Ft. McIntosh Cemetery -- Laredo TX
N 27° 30.610 W 099° 31.263
14R E 448538 N 3043051
The old Fort McIntosh Cemetery, rededicated in honor of all those who served there in the nearly 100 years it was an active military post
Waymark Code: WMPFX3
Location: Texas, United States
Date Posted: 08/25/2015
Views: 4
Fort McIntosh grew out of an old Spanish presidio at this location. The first American troops to serve here arrived in 1846, when former Republic of Texas President Capt. Mirabeau B. Lamar brought a garrison of Texas volunteer soldiers to garrison the fort. After the Mexican War and the final settlement of the US-Mexico boundary as the Rio Grande, the US Army sent regular Army troops from Ft. Ringgold at Rio Grande City to serve at Ft McIntosh.

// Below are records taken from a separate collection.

monoclinic (P21/c) ZrO2 with Ge on 6.25% of the cation sites, with the dopants filling adjacent cation planes in turn, normal to the polar phase's b axis, stress-free, Zr30Ge2O64 cell by r²SCAN (remark: not checked against measurements) => energy relative to the polar orthorhombic Pca2_1 phase -42.5 meV per formula unit
baddeleyite-type (P21/c) ZrO2 with Si substituting 6.25% of the cations and uncompensated vacancies on 1.56% of the O sites, stress-free, one quasi-random Zr30Si2O63 cell by HSE06 on r2SCAN+rVV10 geometries (remark: not checked against measurements) => energy relative to the polar orthorhombic Pca2_1 phase -57.3 meV per formula unit
antipolar orthorhombic (Pbca) Hf0.5Zr0.5O2 with Y on 12.5% of the cation sites and Ta on 12.5% of the cation sites, stress-free, one quasi-random Hf12Zr12Y4Ta4O64 cell by GGA-PBEsol (remark: not checked against measurements) => energy relative to the polar orthorhombic Pca2_1 phase -11.9 meV per formula unit
monoclinic (P21/c) ZrO2 with Lu on 6.25% of the cation sites and Nb on 6.25% of the cation sites, stress-free, one quasi-random Zr28Lu2Nb2O64 cell by GGA-PBEsol (remark: not checked against measurements) => energy relative to the polar orthorhombic Pca2_1 phase -48.9 meV per formula unit
antipolar Pbca-HfO2 with 3.12% of the host cations replaced by cobalt and 1.56% of the oxygen sites left vacant to compensate, stress-free, one quasi-random Hf31CoO63 cell by DFT-LDA (remark: not checked against measurements) => energy relative to the polar orthorhombic Pca2_1 phase -15.4 meV per formula unit
monoclinic (P21/c) ZrO2 with Al on 12.5% of the cation sites, Ti on 6.25% of the cation sites and compensating vacancies on 3.12% of the O sites, stress-free, one quasi-random Zr26Al4Ti2O62 cell by DFT-LDA (remark: not checked against measurements) => energy relative to the polar orthorhombic Pca2_1 phase -48.8 meV per formula unit
cation–anion co-doped tetragonal ZrO2 (P42/nmc) with Sc on 3.12% of cation sites and F on 1.56% of anion sites, stress-free, one quasi-random Zr31ScO63F cell by DFT-LDA (remark: the same calculation in r2SCAN+rVV10 missed its lab check) => energy relative to the polar orthorhombic Pca2_1 phase 15.5 meV per formula unit
monoclinic (P21/c) HfO2 with In on 6.25% of the cation sites and Ta on 6.25% of the cation sites, stress-free, one quasi-random Hf28In2Ta2O64 cell by r2SCAN+rVV10 (remark: not checked against measurements) => energy relative to the polar orthorhombic Pca2_1 phase -37.2 meV per formula unit
tetragonal P42/nmc Hf0.5Zr0.5O2 with Gd and Ta substituting 3.12% and 3.12% of the cations, respectively, stress-free, one quasi-random Hf15Zr15GdTaO64 cell by HSE06 on r2SCAN+rVV10 geometries (remark: the same calculation in r2SCAN+rVV10 missed its lab check) => energy relative to the polar orthorhombic Pca2_1 phase 48.0 meV per formula unit
antipolar Pbca polymorph of HfO2 co-substituted with gadolinium (12.5% of metal sites) and germanium (6.25% of metal sites) and compensated by oxygen vacancies (3.12% of oxygen sites), stress-free, one quasi-random Hf26Gd4Ge2O62 cell by DFT-LDA (remark: not checked against measurements; a more distorted form of the stress-free antipolar phase is lower) => energy relative to the polar orthorhombic Pca2_1 phase 0.6 meV per formula unit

Computed values

At the r2SCAN+rVV10 with HSE06 band edges level, the SrO(100)/Bi₄Ge₃O₁₂(100) interface shows a barrier height for holes going from SrO to Bi₄Ge₃O₁₂ of 1.06 eV and a barrier height for electrons going from Bi₄Ge₃O₁₂ to SrO of 1.26 eV. According to r2SCAN+rVV10, Rh(111) on La2O3(0001) (A-type sesquioxide structure) (remark: this method failed a lab check: a work of adhesion's change between two substrates) has a reversible work per unit area to separate the interface into two free surfaces of 1.36 J/m^2, a Wad (capped at 2γ_metal) of 1.36 J/m^2 and a contact angle θ of 119 °. According to r2SCAN+rVV10 with HSE06 band edges, the CaF₂(110)/CaPtO₃(110) interface has a barrier height for holes going from CaF₂ to CaPtO₃ of -3.43 eV and a barrier height for electrons going from CaPtO₃ to CaF₂ of 2.96 eV. At the HSE06 with spin–orbit coupling level, the junction between AlₓGa₁₋ₓN (x = 0.1875) and InₓGa₁₋ₓN (x = 0.0625), (0001) orientation, at the in-plane lattice constant of Al₀.₁₈₇₅Ga₀.₈₁₂₅N shows a barrier height for electrons going from Al₀.₁₈₇₅Ga₀.₈₁₂₅N to In₀.₀₆₂₅Ga₀.₉₃₇₅N of -0.392 eV, a calculated energy gap of Al₀.₁₈₇₅Ga₀.₈₁₂₅N of 3.60 eV and a calculated energy gap of In₀.₀₆₂₅Ga₀.₉₃₇₅N of 2.98 eV.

Computed values

We ran GGA-PBEsol on ZrHfC₂O₈ [I4̄m2, no. 119] (at p = 3 GPa) and found that its average electron effective mass is 1.64 m_e.
We ran MACE-MPA-0 (machine-learned potential) on Pd₂Pt₃Fe [Pmmm, no. 47] and found that its lowest zone-centre optic mode frequency (negative when imaginary) is 32.07 1/cm.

DFT results

1. InGaZnO4 in a low-density amorphous state at 5.24 g/cm³, O atom (bonded to 3 In and 1 Zn; 3.51 Å from the defect) at an O vacancy holding one H (charge -1; as H on metal; the missing O was bonded to 2 In and 1 Ga; nearest metals In at 1.6 Å, In at 2.0 Å, In at 2.9 Å, In at 3.5 Å and Ga at 3.5 Å): HSE06 on r2SCAN geometries (remark: such values missed their lab check; a learned potential made the glass; metals trap two of the electrons, and in HSE06 such forms are almost never as stable as charge +1) ¹⁷O QCC (C_Q) 2.10 MHz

Not long afterwards, this cemetery was laid out so that soldiers who died here could be buried.
The US Army garrisoned the fort until 1861, when Texas seceded from the Union,and Texas Confederate forces occupied the fort. The fort withstood a few Union assaults, but the Confederates were never dislodged. After the end of the Civil War, the US Army returned and began an ambitious building program to support a larger presence to deter Indian attacks and border raids.
Ft. McIntosh also expanded during WWI and WWII, but after the war, and with almost no need for the historic border military forts, Ft. McIntosh was declared surplus and closed in 1946. The Internarional Boundary Commission and Laredo Community College District divided up the fort's buildings and land holdings.
Soldiers buried in the old Ft McIntosh cemetery were disinterred and reburied in the Fort Sam Houston National Cemetery in San Antonio. From the Fort Sam Houston National Cemetery website: (
visit link)
"Remains from one-time frontier posts in Texas such as Fort Ringgold, Fort Clark, and Fort McIntosh were reinterred in Fort Sam Houston when those facilities closed in 1947."
A map of the cemetery location within the historic boundaries of Ft. Macintosh can be found on the Webb County Cemeteries page of her Texas Historica Commission's Atlas. see: (
visit link)
Today the old Ft. McIntosh cemetery has had new walls and a new arch erected. The grounds are preserved and have been rededicated as a memorial to all soldiers who served here from 1846-1946.